What are the three benefits of the Bush Social Security plan?
- Naming rights! Huzzah! Nest egg, I dub thee "Calvin". Arise, Sir Calvin of Nest Egg.
- The libruls in guvmint can't take away Calvin the Nest Egg. Except, of course, that under the Bush plan, the government -- get this -- actually does take money away. You only get to keep what you earn over and above the standard rate of return -- say, 3%. So if your investments earn 4.5% over your lifetime, the government can and will take back two-thirds of Calvin the Nest Egg. The Social Security plan where the government doesn't take benefits away? That's the one we already have.
- You get to pass Calvin the Nest Egg on to your heirs, but only if you are fortunate enough to die before you retire. Upon retirement, the Bush plan requires workers to turn Calvin the Nest Egg into an annuity.
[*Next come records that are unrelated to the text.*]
r2SCAN+rVV10 run on Cd₃Tl₂Se₄ (space group Ibam, #72) finished: density = 6.92 g/cm³, energy above competing phases = 52 meV/atom, cohesive energy = 2.74 eV/atom
r2SCAN run on GaPtMn₂ (space group I4/mmm, #139) finished: density = 10.67 g/cm³, cohesive energy = 4.26 eV/atom, states at Fermi level = 0.513 per eV per atom
r2SCAN+rVV10 run on SnKCl₃ (space group Pnma, #62) finished: computed least direct gap = 1.84 eV
PBE0 run on KBiF6 (space group I4/m) finished: volume = 25.2 Å³ per atom [expt.: KBiF6 (P-4c2): volume 17.33 Å³/atom (diffraction)]
PBE run on V3RuP4 (space group Cmce) finished: computed band gap = 0.00 eV
r2SCAN run on Rh₄CaSrGe₄ (space group P4/mmm, #123), non-spin-polarized finished: formation energy = -0.86 eV per atom
PBE run on Cu₃Ba₂K₂F₁₂ (space group C2/m, #12) finished: largest atomic moment = 0.72 μB, magnetisation = 0.12 T, lead of parallel spins over the best other order = 9 meV per magnetic atom
r2SCAN run on ScBeCuTe₃ (space group R3m, #160) finished: net magnetic moment = 0.00 μB per atom
r2SCAN+rVV10 run on CsKV2Cl6 (space group Pmmn) finished: density = 3.20 g/cm³, energy above competing phases = 1 meV/atom, cohesive energy = 3.99 eV/atom
PBEsol+DMFT at 600 K, paramagnetic run on KNiO2 (space group C2/m), double counting: following, kelvin: 600 finished: gap of the paramagnet by DMFT = 1.5 eV, paramagnet's largest lasting local moment along one axis by DMFT = 1.1 μB, largest instantaneous local moment along one axis by DMFT = 1.35 μB
PBE run on B (space group Cmce) finished: bulk modulus = 271 GPa [expt.: B (phase not stated): bulk modulus 178 GPa (isothermal)]
r2SCAN run on BaGe₂ (space group P6/mmm, #191) finished: density = 5.52 g/cm³, energy above competing phases = 93 meV/atom, cohesive energy = 3.80 eV/atom, states at Fermi level = 0.44 per eV per atom [expt.: BaGe2 (orthorhombic BaSi2 type, Pnma): density 5.14 g/cm³]
r2SCAN run on Re₂Yb (space group P6₃/mmc, #194) finished: bulk modulus = 209 GPa
HSE06 run on K2Hg3Se4 (space group C222) finished: volume = 30.3 Å³ per atom
r2SCAN+rVV10 run on GaTlCs₂F₆ (space group Fm-3m, #225) finished: density = 5.77 g/cm³, energy above competing phases = -32 meV/atom
r2SCAN+U run on TlCoF6 (space group I4/m) finished: largest atomic moment = 3.12 μB, magnetisation = 0.00 T, lead of parallel spins over the best other order = -18 meV per magnetic atom
r2SCAN+U+rVV10 run on CrK₃Cl₅ (space group Cmcm, #63) finished: volume = 25.3 Å³ per atom
PBEsol run on PtRh₂ (space group P6₃/mcm, #193) finished: net magnetic moment = 0.00 μB per atom
r2SCAN+rVV10 run on Cr₂SrO₃ (space group Cmmm, #65) finished: density = 4.98 g/cm³, energy above competing phases = 115 meV/atom, cohesive energy = 5.34 eV/atom
r2SCAN+U run on Tc₂CrNaO₆ (space group R3, #146) finished: formation energy = -1.92 eV per atom
r2SCAN run on RaTe2 (space group C2/c) finished: computed band gap = 0.54 eV
r2SCAN+U run on Ca2MnVO6 (space group P21/c) finished: volume = 10.8 Å³ per atom
PBE run on CaLiN₂ (space group P6₃/mmc, #194) finished: volume = 11.6 Å³ per atom
PBE run on HfIrGe (space group Pnma) finished: density = 14.65 g/cm³, energy above competing phases = -79 meV/atom, cohesive energy = 6.64 eV/atom, states at Fermi level = 0.64 per eV per atom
Simulation summary

tetragonal AgGa3As2Se2 (space group P-4m2) / r²SCAN / shortest Ga–As distance 2.44 Å / shortest Ga–Se distance 2.45 Å / shortest Ag–Se distance 2.65 Å
rhombohedral CdGaPS (space group R3m), Ga vacancy, under the most favorable growth conditions for the defect / r2SCAN with HSE06 band edges / formation energy (charge +3, Fermi level at VBM) 1.00 eV / formation energy (charge +2, Fermi level at VBM) 1.88 eV / formation energy (charge +1, Fermi level at VBM) 2.06 eV / formation energy (charge 0, Fermi level at VBM) 3.48 eV / formation energy (charge -1, Fermi level at VBM) 4.74 eV / formation energy (charge -2, Fermi level at VBM) 5.81 eV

Sr$_{3}$Nb$_{2}$CrO$_{9}$ [P-3m1]
functional: PBE+U
a-axis length: 5.704 angstrom
c-axis lattice parameter: 6.992 angstrom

{"compound": "C5Si", "space_group": "P3m1", "system": "-0.75% biaxial strain in the (0001) plane", "method": "Tersoff (force field)", "remark": "doubtful: it relaxed to a cell whose proportions differ from the given one's by over 8%", "volume [Å³ per atom]": 8.3}
{"compound": "Mg2SnSiN4", "space_group": "I-4", "method": "SevenNet-0 (machine-learned potential)", "volume [Å³ per atom]": 12.6}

First-principles data

AgGa2Si2As5 [Imm2], temperature: 300, grain: 50 by Boltzmann equation in PET-MAD, on a structure that the potential relaxed and DFT didn't -> mean lattice thermal conductivity in grains of 50 nm at 300 K by the Boltzmann equation in a learned potential 2.69 W/(m K)
HgCdS2 [I-42d], temperature: 300, grain: 50 by Boltzmann equation in PET-MAD, on a structure that the potential relaxed and DFT didn't -> mean lattice thermal conductivity in grains of 50 nm at 300 K by the Boltzmann equation in a learned potential 0.52 W/(m K)
CaMg2BiP [P3m1], temperature: 300, grain: 50 by Boltzmann equation in PET-MAD, on a structure that the potential relaxed and DFT didn't -> mean lattice thermal conductivity in grains of 50 nm at 300 K by the Boltzmann equation in a learned potential 1.52 W/(m K)
Mg2VSbO6 [R3], temperature: 300, grain: 50 by Boltzmann equation in PET-OMat, on a structure that the potential relaxed and DFT didn't -> mean lattice thermal conductivity in grains of 50 nm at 300 K by the Boltzmann equation in a learned potential 3.97 W/(m K)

Within r²SCAN+SOC, monoclinic Pd3 Se3 Te1 (space group Cm) (remark: doubtful: it includes the strain energy of another functional's geometry) is found to have an alloy formation enthalpy from the C2/m parent compounds Pd3Te4 and Pd3Se4 of 10.77 meV per atom.
Within rev-vdW-DF2, monoclinic Pd3 Se2 Te2 (space group Cm) (remark: doubtful: it includes the strain energy of another functional's geometry) is found to have an alloy formation enthalpy from the C2/m parent compounds Pd3Te4 and Pd3Se4 of 5.305 meV per atom.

DFT results

VSe2 (vanadium(IV) selenide), 2D form, fixed TaSe2 cell
functional: DFT-PBE
average nearest-neighbor distance ⟨dNN⟩: 2.527 Å
vertical distance between the top and bottom atoms: 3.031 Å
⟨dNN⟩ (V site, 6-fold coordination): 2.527 Å

La5Pb3Br [P6_3/mcm], fixed La5Pb3Cl cell
functional: DFT-PBEsol
average nearest-neighbor distance ⟨dNN⟩: 3.216 Å
⟨dNN⟩ (Br site, 8-fold coordination): 3.153 Å

CdZn7S8 [P3m1], +3.6% shear strain between [0001] and [1-100]
functional: DFT-PBE
average nearest-neighbor distance ⟨dNN⟩: 2.365 Å
min. Cd–1NN distance: 2.492 Å
distance from Cd to its farthest first-shell neighbor: 2.551 Å

TiNbO4 [I-4m2], +2.4% biaxial strain in the (001) plane, other dimensions held
functional: DFT-PBEsol
average nearest-neighbor distance ⟨dNN⟩: 2.009 Å
min. O–1NN distance: 2.003 Å
distance from O to its farthest first-shell neighbor: 2.035 Å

Sorry, no inheritance rights there. If you are fortunate enough to die early with young children (think of all the taxes you'll never have to pay!), your kids will no longer be burdened with a steady monthly benefit until they turn 18. Instead, they'll get a piece of Calvin the Nest Egg. If you have two kids and contributed $1000 a year to Calvin the Nest Egg for 10 years, your kids will come out way ahead -- for about six months.